§ Questions
A. According to the text on regression and classification, what does classification predict, in contrast to the continuous quantity that regression helps predict?
B. List all six items that the text on regression and classification gives under "Types of Regression".

Technology: Python

Regression vs Classification - The most significant difference between regression vs classification is that while regression helps predict a continuous quantity, classification predicts discrete class labels.

Regression

Regression is a process of finding the correlations between dependent and independent variables. It helps in predicting the continuous variables such as prediction of Market Trends, prediction of House prices, etc.
The task of the Regression algorithm is to find the mapping function to map the input variable(x) to the continuous output variable(y).
Types of Regression

Simple Linear Regression
Multiple Linear Regression
Polynomial Regression
Support Vector Regression
Decision Tree Regression
Random Forest Regression

How to check accuracy

R Squared (to check goodness of best fit line)
Adjusted R Squared -> penalizes attributes that are not correlated

Classification

Classification is a process of finding a function which helps in dividing the dataset into classes based on different parameters. In Classification, a computer program is trained on the training dataset and based on that training, it categorizes the data into different classes.

§ Dataset section
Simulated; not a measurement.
{"formula": "GdBe3As3", "space_group": "R-3", "property": "relaxed structure and formation energy", "method": {"name": "r²SCAN", "program": "dft", "known_error": "On compounds other than oxides and halides in our tests, it missed measured formation enthalpies by 0.06 eV per atom and volumes by 1.6% on average. Its competing phases and elements may have used any of our builds. Put on one zero, their energies agreed within 0.13 meV per atom in nine of ten, but about one magnetic run in fifty ended in another state."}, "notes": ["A learned potential took the relaxation's first steps, and DFT finished it. No distortion of lower symmetry was looked for, except any that an order of spins or orbitals brings, so the crystal may be unstable against one.", "The hull is built from a list of measured and predicted phases of these elements, in the same method. Most of those were relaxed by a learned potential and then loosely by DFT, which in a few left the potential's cell as it was.", "Our list of phases has no other structure of this formula, so none was compared.", "Its gap is called direct or indirect in the zone of the magnetic cell, which is twice as large as the crystal's primitive cell and folds its bands.", "r²SCAN can choose the wrong magnetic order, or give one to a crystal that really has none."], "caution": "Some of these results are doubtful; see the notes after them.", "values": {"formation_energy_eV_per_atom": -0.64, "energy_above_hull_meV_per_atom": 0, "cohesive_energy_eV_per_atom": 4.07, "band_gap_eV": 0.45, "gap_is_direct": false, "least_direct_gap_eV": 1.15, "density_g_per_cm3": 5.35, "volume_Å3_per_atom": 18.15, "magnetic_order": "antiferromagnetic", "kind_of_order_is_decided_in_this_method": true, "net_moment_μB_per_formula_unit": 0.0, "dimensions_of_bonding": 3, "is_polar": false, "nearest_neighbours_Å": {"Be–As": 2.29, "Gd–As": 2.88}, "neighbours": {"Gd": "6 As (3 at 2.88 and 3 at 2.89 Å) and 6 Be (3 at 3.32 and 3 at 3.35 Å) [GdAs₆ octahedron, angles 84 to 97°]", "Be": "4 As (1 at 2.29, 1 at 2.31 and 2 at 2.33 Å), 3 Be (2 at 2.75 and 1 at 2.80 Å) and 2 Gd at 3.32 and 3.35 Å [BeAs₄ tetrahedron, angles 106 to 114°]", "As": "4 Be (1 at 2.29, 1 at 2.31 and 2 at 2.33 Å) and 2 Gd at 2.88 and 2.89 Å"}, "shortest_distances_of_other_pairs_Å": {"Gd–Gd": 3.83}, "lowest_mixture_of_other_formulas": [{"formula": "Be3As2", "space_group": "P-42_1m", "share_of_atoms": 0.714, "formation_energy_eV_per_atom": -0.183, "structure_is_from": "our own calculations"}, {"formula": "GdAs", "space_group": "Fm-3m", "share_of_atoms": 0.286, "formation_energy_eV_per_atom": -1.746, "structure_is_from": "the Materials Project"}], "energy_above_that_mixture_meV_per_atom": -10}, "structure": {"cell": {"a": 6.635, "c": 19.994}, "sites": [["Gd", "6c", 0, 0, 0.1663], ["Be", "18f", 0.0011, 0.3307, 0.9584], ["As", "18f", 0.0007, 0.3286, 0.4083]], "relaxed_in": "r²SCAN", "before_relaxation": {"source": "a guess, made by putting other elements into another crystal's structure, and relaxing or resizing it with learned potentials", "space_group": "R-3", "cell": {"a": 6.661, "c": 19.951}, "sites": [["Gd", "6c", 0, 0, 0.1662], ["Be", "18f", 0, 0.3307, 0.958], ["As", "18f", 0.001, 0.3296, 0.4083]]}}, "notes_on_the_results": {"notes": ["Through its 6 As, Gd shares edges with 3 Gd and 6 Be, and corners with 12 Be. Through its 4 As, Be shares edges with 2 Gd and 3 Be, and corners with 4 Gd and 6 Be (Be–As–Be 110 to 114°).", "The formation energy is relative to ferromagnetic hcp Gd, hcp Be and black As (not its usual form).", "The relaxed crystal is itself among the listed phases, one built by analogy with a form of TbBe₃As₃.", "In r²SCAN, a gap as narrow as this crystal's is often half the real one, or less."]}, "run_times": {"relaxation_and_ground_state": ["The learned potential PET-OMat, first guess at the structure, which DFT may not use (14 atoms): 7 s on 4 vCPUs (AMD EPYC).", "r²SCAN single point, 4 runs (14 atoms, spin-polarised): from 12 s (50 k-points) to 32 s (81 k-points, light settings) on 4 vCPUs (Intel Xeon), summing to 91 s.", "r²SCAN single point, 11 runs (spin-polarised): from 6 s (14 atoms, 108 k-points, light settings) to 33 s (28 atoms, 98 k-points) on 16 vCPUs, summing to 2.6 min.", "r²SCAN relaxation (14 atoms, 81 k-points, spin-polarised, 6 steps): 25 s on 16 vCPUs (Intel Xeon).", "r²SCAN single point with band energies, 2 runs (28 atoms, 98 k-points, spin-polarised): 38 s (bands at 10 k-points) and 43 s (bands at 47 k-points) on 16 vCPUs (Intel Xeon).", "Together these used 77 vCPU-minutes."]}}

§ Answers in order
A. Discrete class labels.

B. Simple Linear Regression, Multiple Linear Regression, Polynomial Regression, Support Vector Regression, Decision Tree Regression, and Random Forest Regression.